40% of new leaders fail in their first 18 months in a new role. Generally that’s because of poor fit, poor delivery or poor adjustment to changes down the road. Manage this by paying more attention to the basics of executive onboarding and responding appropriately to the early warning signs at three critical stages:
I) From Before First Contact Through Accepted Offer – Warning Signs:
• For candidate: Poor initial impressions of people and the organization; miss-alignment of expectations and strengths, motivation and fit; challenging negotiations.
• For organization: Poor initial impressions of candidate; miss-alignment of strengths, motivation and fit; concerns about what and how candidate negotiates.
II) Fuzzy Front End Between Acceptance And Start – Warning Signs:
• For new leader: Organization goes dark, not contacting new leader.
• For organization: New leader goes dark, focuses on other things, not open to pre-work or onboarding help.
III) Day 1 And Early Days – Warning Signs:
• For new leader: Boss absent, not supporting, not helping; downside surprises in strategic, operational or organizational strengths.
• For organization: New leader moving either too fast in taking charge or too slow in building relationships, learning, accelerating strategic, operational, organizational processes and delivering culturally appropriate early wins.
Organizational Executive Onboarding Basics
For the boss and the organization thinking in terms of aligning, acquiring, accommodating, assimilating and accelerating new leaders can go a long way.
• Align: Agree on the need for a new team member and the delineation of the role you seek to fill as well as strengths, motivation and fit requirements.
• Acquire: Identify, recruit, select and get people to join the team in a way that communicates the right things about the organization.
• Accommodate: Give new team members the tools they need to do work, investing in their Fuzzy Front End and Day One experiences.
• Assimilate: Help them join with others so they can do work together investing in active introductions to key people.
• Accelerate: Help them and their teams deliver better results faster accelerating through their first 100-days and beyond.
New Leader Executive Onboarding Basics
As a new leader, get a head start; manage the message; set direction; build the team; sustain momentum; deliver results.
1. Get a head start. Accelerate progress by getting a head start and hitting the ground running. Preparation in the days and weeks leading up to Day One breeds confidence; and a little early momentum goes a long way.
2. Manage the message. Everything communicates. Choose and guide what others see and hear, and when they see and hear it, rather than letting happenstance or others make those choices for you. Start this process with your current best thinking before Day One and adjust steadfastly as you go along.
3. Set direction. Build the team. The first 100 days is the best time to put in place the basic building blocks of a cohesive, high-performing team. Create the organization’s imperative with the support and buy-in of your team. As a team leader, your own success is inextricably linked to the success of the team as a whole.
4. Sustain momentum. Deliver results. While the first 100 days are a sprint to jump-start communication, team building and core practices, it’s all for naught if you then sit back and watch things happen. Evolve your leadership, practices and culture to keep fueling the fires you sparked and deliver ongoing results.

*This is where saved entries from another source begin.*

DFT results

Formula  Case  Theory  Remark  CBM depth below vacuum [eV]
lead(II) selenide  two-dimensional (2D) nanosheet  MS2  -  3.1
SnGeTe2  two-dimensional (2D) nanosheet  HSE06@PBE  -  3.6
molybdenum(IV) telluride  two-dimensional (2D) nanosheet  rev-vdW-DF2  -  4.0
AlBSb2  sheet  r2SCAN meta-GGA  -  4.1
SnBiSbTe4  two-dimensional (2D) nanosheet  revPBE  -  4.2
Sn4S3Se  two-dimensional (2D) nanosheet  DFT (PBEsol)  doubtful  3.5
In4TeSeS2  two-dimensional (2D) nanosheet, +1% in-plane uniaxial strain perpendicular to the shortest lattice vector  DFT (PBEsol)  doubtful  4.5
bismuth tribromide  two-dimensional (2D) nanosheet  HSE06 hybrid DFT  -  4.2
In2SeS  two-dimensional (2D) nanosheet, uniaxially strained in-plane by +4%, normal to a shortest lattice vector, remaining dimensions unchanged  PBEsol+D3  -  4.6
Zr4SSe7  two-dimensional (2D) nanosheet, isotropic in-plane strain of -1.5%  r2SCAN meta-GGA  -  5.2
Pb2SSe  two-dimensional (2D) nanosheet  LAK  doubtful  2.5
MoSeTe  two-dimensional (2D) nanosheet, isotropic in-plane strain of -1.2%  DFT-LDA  doubtful  4.4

Calculated properties

Rb2YbCdAs2 [P-4m2, tetragonal]
functional: r2SCAN+rVV10
bulk over shear modulus: 1.87
longitudinal sound speed: 2.97 km/s
transverse sound speed: 1.66 km/s
mean sound speed: 1.85 km/s
Debye temperature: 176 K
minimum lattice thermal conductivity: 0.36 W/(m K)

Ti3Pd4P4 [Pm, monoclinic]
functional: r2SCAN
remark: metallic, and in good metals electrons carry most of the heat
bulk over shear modulus: 2.39
longitudinal sound speed: 5.97 km/s
transverse sound speed: 3.09 km/s
mean sound speed: 3.46 km/s
Debye temperature: 415 K
minimum lattice thermal conductivity: 1.1 W/(m K)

DFT results

r2SCAN+rVV10 run on untwisted (0°) bilayer InSe under in-plane interlayer translation from AbbA BccB to AbbA CaaC, biaxial strain of +4%, stacking sequence read from the bottom up, capital letters denote anions (remark: not checked against measurements) finished: peak interlayer shear stress = 360 MPa, 2D elastic constant C11 of one layer = 46.3 N/m, 2D elastic constant C12 of one layer = 10.0 N/m
ωB97M-V/SMD//B3LYP-D4 run on the aqueous reaction H2O2 + Nb(O)(OH)2(NHNb(O)(OH)2) → Nb(O)(OH)2(NH2) + Nb(O)(OH)2(OOH), undissociated molecules at 1 mol/L in pure water, no explicit solvent (remark: checked against only a few measurements) finished: Gibbs energy of reaction at 25 °C = -48.9 kJ/mol, electronic energy of reaction = -50.7 kJ/mol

Calculated properties

GW (G0W0@PBE) predicts that the magnesium zinc oxide Mg3ZnO4 in #221 has a computed minimum direct band gap of 5.159 eV. DFT-LDA predicts that B2NP in #187 (under an applied pressure of 2 GPa) has a computed minimum direct band gap of 0.345 eV. r2SCAN meta-GGA predicts that Ba3HfZr2O9 in Cmmm has a computed minimum direct band gap of 4.048 eV. HSE06@PBE gives PbGeSi2O8 in #5 a computed minimum direct band gap of 3.728 eV. PBE0 predicts that In2O3 (indium oxide) in #61 (+1.5% shear, axes [100] and [001]) has a computed minimum direct band gap of 3.349 eV. Experiment gives unstrained In2O3 (cubic, Ia-3) a band gap of 2.8 eV. HSE06@PBE gives Mg2Zn2S3Se in P3m1 (+0.8% biaxial strain in the (10-10) plane) a computed minimum direct band gap of 2.931 eV. DFT (PBE) predicts that Sn3GeSi2N8 in #6 has a computed minimum direct band gap of 1.013 eV. rev-vdW-DF2 predicts that the zinc tin oxide ZnSnO2 in #99 has a computed minimum direct band gap of 1.921 eV. PBE0@PBE gives YTaO4 (yttrium tantalate) in #115 (under an applied pressure of 8 GPa) a computed minimum direct band gap of 5.456 eV. In experiments on YTaO4 (C2/c) at ambient pressure, the band gap is 5.0 eV (transmittance). LAK gives the cesium rubidium tin bromide CsRbSn2Br6 in #123 a computed minimum direct band gap of 1.045 eV. LAK predicts that fluorite ceria in #225 (under an applied pressure of 16 GPa) has a computed minimum direct band gap of 2.516 eV. When CeO2 (fluorite, Fm-3m) at ambient pressure is measured, the smallest direct gap is 3.37 eV (powder, diffuse reflectance). PBE0@PBE gives the gallium aluminum arsenide Ga2Al5As7 in #5 (-1.5% (100) biaxial strain) a computed minimum direct band gap of 2.984 eV. DFT (PBE) predicts that Ag2PdP2O7 in #15 (+2% (010) biaxial strain) has a computed minimum direct band gap of 1.194 eV. PBE+D3 gives rutile SnO2 in P42/mnm (+2% uniaxial strain along [100]) a computed minimum direct band gap of 0.902 eV. In the lab, SnO2 (P42/mnm) shows a band gap of 3.5 eV (n-type electrode). PBE0 predicts that In4P3As in #121 has a computed minimum direct band gap of 1.755 eV. PBE0@PBE predicts that CdSnSi2O7 in #5 (+0.75% (001) biaxial strain) has a computed minimum direct band gap of 5.239 eV. HSE06 hybrid DFT gives the magnesium zinc selenide MgZnSe2 in #65 a computed minimum direct band gap of 2.822 eV. HSE06 hybrid DFT predicts that the lead silver zirconium telluride PbAg2ZrTe4 in #35 has a computed minimum direct band gap of 1.743 eV. WC predicts that GaAl3N4 in P3m1 has a computed minimum direct band gap of 3.240 eV. When GaAl3N4 (alloy, P63mc) is measured, the band gap is 5.2 eV (film, doped, 295 K, photoluminescence). HSE06@PBE predicts that Si2GeO6 in C222 (+1% biaxial strain in the (100) plane) has a computed minimum direct band gap of 6.493 eV. HSE06 hybrid DFT gives Mg2Ge2N3Cl3 in #146 (+1.2% (10-10) biaxial strain) a computed minimum direct band gap of 3.027 eV. DFT-LDA predicts that the indium gallium aluminum phosphide InGa2AlP4 in #38 has a computed minimum direct band gap of 1.213 eV. HSE06@PBE gives a 2D form of Mg2H2O3 (isotropic in-plane strain of +0.75%) a computed minimum direct band gap of 4.246 eV. GW (G0W0@PBE) predicts that the barium aluminum zirconium oxide BaAl2ZrO6 in #123 has a computed minimum direct band gap of 3.574 eV.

Calculated properties

GaO4Ta (space group No. 36), under an applied pressure of 5 GPa | PET-OMat-S (machine-learned potential) | volume: 12.5 Å³/atom
α-HNaO (space group No. 63), (001)-plane biaxial strain: +4.5%, cell clamped out of plane | r2SCAN (remark: doubtful) | shortest distance from Na to its first shell of neighbours: 2.281 Å
AlN2Y (space group No. 123) | PW91 | theoretical smallest direct gap: 0.526 eV
GeBiSbTe4 (space group I-4m2) | PBE | volume: 33.9 Å³/atom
First-principles data

low-density a-InGaZnO4 (ρ = 5.53 g/cm³), O atom (bonded to 3 Ga; 3.14 Å from the defect) at an O vacancy (charge +2; the missing O was bonded to 3 Ga and 1 Zn; nearest metals Ga at 2.1 Å, Zn at 2.3 Å, Ga at 2.4 Å, Ga at 2.4 Å and Ga at 3.1 Å) by LAK on r2SCAN geometries (remark: such values missed their lab check; a learned potential made the glass) => oxygen-17 quadrupolar coupling C_Q 5.22 MHz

Simulation summary

DFT (LDA) predicts that caesium lead chloride (CsPbCl3) (Pnma) has an atomic volume of 30 Å³/atom. Experimentally, CsPbCl3 (Pm-3m) has a volume of 35.22 Å³/atom (diffraction).
GW (G0W0 from PBE) predicts that AlBN2 (P3m1) (-2% uniaxial strain along [11-20]) has a calculated energy band gap of 5.4 eV.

Responding To Warning Signs
Step one is to notice the warning signs. Hopefully this article will help you see them.
Then triage the situation:
• If the warning sign is no big deal on its own, don’t react. But do file it away as a data point for the future.
• If it signals a manageable or mission-critical risk, manage the situation and the risk appropriately, getting and providing incremental support to mitigate the risk.
• If it signals an insurmountable risk, cut your losses either stopping the onboarding process or redirecting the new leader in a different direction.